According to the latest update from Nomura's cross-asset quant, CTA deleveraging (as 2w and 1m window short-term models flip “short”) has finally kicked in, creating -$66B of SPX for sale as “Long” position goes from +97% to +77% and then ultimately to +57% on the break below below 2895 (assuming futures levels “hold lower” at the close), a threat then can “self-fulfill” with front-run flows.
Meanwhile, the ongoing rates selloff and continued “bear-steepening” trend has continues to fuel the “into Value, out of Growth” trade which is the opposite of five-year legacy positioning.

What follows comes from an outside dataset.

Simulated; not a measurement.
{"formula": "Ba4Sn2O", "space_group": "P2_1/m", "property": "lattice thermal conductivity", "of": {"temperature_K": 600}, "method": {"name": "the phonons' Boltzmann equation by relaxation times, with three-phonon and isotope scattering but none by electrons, and wave-like tunnelling between branches, on forces from r²SCAN", "program": "The DFT code and phono3py 4.13, with our own scripts for the force constants", "known_error": "In our tests near 300 K, some in PBEsol, crystals that were too anharmonic for this method or had imaginary modes came out at 0.3 to 4 times the measured value."}, "notes": ["The crystal is taken as perfectly ordered, and any mixing of its elements on one kind of site, as in a solid solution, would usually lower the conductivity, and greatly if their masses differ widely.", "In r²SCAN the crystal has no gap, or one of under 0.1 eV. Heat that electrons carry, which is most of a good metal's, is left out, and so is their scattering of phonons. In our test, InAs, InSb and black phosphorus, whose calculated gaps are under 0.1 eV, came within 13% of their measured conductivities. Cu, TiC and θ-TaN came within 15% of the lattice's part in published calculations that have that scattering, but W was 4 times as high. Al was about 2 to 3.5 times as high as published even without it. TiN, HfN, TaC and NbC, which were checked for their high values, were 4 to 9 times as high as published lattice parts.", "An element's sites are numbered in the order in which the structure lists them.", "The supercells' electrons are smeared by 0.2 eV, which weakens any anomaly that comes from the Fermi surface.", "Wavevectors q are in the reciprocal axes of the conventional cell.", "The values leave out spin–orbit coupling."], "caution": "Some of these results are doubtful; see the notes after them.", "values": {"conductivity_W_per_m_K": null}, "structure": {"cell": {"a": 8.376, "b": 7.612, "c": 8.923, "beta": 104.19}, "sites": [["Ba", "2e", 0.076, 0.25, 0.377], ["Ba", "2e", 0.5858, 0.25, 0.4387], ["Ba", "4f", 0.2723, 0.0026, 0.0656], ["Sn", "2e", 0.3591, 0.25, 0.7425], ["Sn", "2e", 0.9981, 0.25, 0.7585], ["O", "2e", 0.3152, 0.25, 0.2511]], "relaxed_in": "r²SCAN", "starting_structure": "a calculated one from the Alexandria database"}, "ground_state": {"method": "r²SCAN", "program": "dft", "energy_above_hull_meV_per_atom": 90, "magnetic_order": "none"}, "notes_on_the_results": {"notes": ["The conductivity isn't settled, since the fitted force constants give imaginary phonons, among them one of 3i cm⁻¹ at q = (5/12, 0, −1/4) (in the Brillouin zone of P2_1/m), moving the atoms mostly along b, with 80% of its kinetic energy on Ba (44% on Ba2 and 18% on Ba1) and 18% on Sn (11% on Sn1), which may be the fit's error or a real instability.", "With the imaginary modes simply left out, phono3py gives 0.31 W/(m K) at 600 K, as a mean over directions, with principal values from 0.28 to 0.35. That is by relaxation times and tunnelling, and without four-phonon scattering. It may be far off, and counts as no value. In our test in DFT, five real crystals with modes of up to 110i cm⁻¹ came out at 0.3 to 1.9 times their measured conductivities.", "Its harmonic spectrum, by frozen waves, leaves it unsettled whether any mode is imaginary. The lowest came out at 6i cm⁻¹ at q = (1/2, 0, 0).", "The remaining notes are on the crystal's structure and ground state.", "The ground state's bands, in r²SCAN, touch or overlap only slightly, and that functional can close a real gap."]}, "run_times": {"this_property": ["Drawing of randomly displaced supercells: 1 s on 4 vCPUs (AMD EPYC).", "r²SCAN single point, 104 runs: from 24 s (42 atoms, 12 k-points) to 1.8 min (70 atoms, 24 k-points) on 16 vCPUs (AMD EPYC), summing to 94 min.", "phono3py, harmonic phonons, after a fit of force constants to given forces (14 atoms, 567 q-points): 91 s on 16 vCPUs (AMD EPYC).", "phono3py, phonon Boltzmann transport by relaxation times with three-phonon scattering, after a fit of force constants to given forces (14 atoms, 567 q-points): 3.8 min on 16 vCPUs (AMD EPYC).", "Together these used 26 vCPU-hours."]}}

According to McElligott, this "Growth/Value" reversal is “pure unwind” in Equities Momentum, as US 1Y Price Momentum now -5.7% MTD, and in EU, 1Y Price Momentum -3.1% MTD as well, with -1.5% (a -3.5 z-score move) today alone.
This can be seen quite clearly in the recent performance of the momentum MTUM ETF, which has plunged in the past week, with the drop now approaching the magnitude observed after the February VIX meltup.
Meanwhile, the ongoing destruction of VIX “roll-down” strategies which went “Max Short” vega last week prior to multiple days of curve inversions, are now covering into “Max Long” Vega. The good news is that unlike in February, there is no major gamma overhang from ETF vol sellers, as that would recreate the panic, and market rout, that took place on February 5.
McElligott's final observation is the same one we made earlier this week, when we noted that the corporate buyback blackout means market (especially Tech sector) trades “without a safety net.”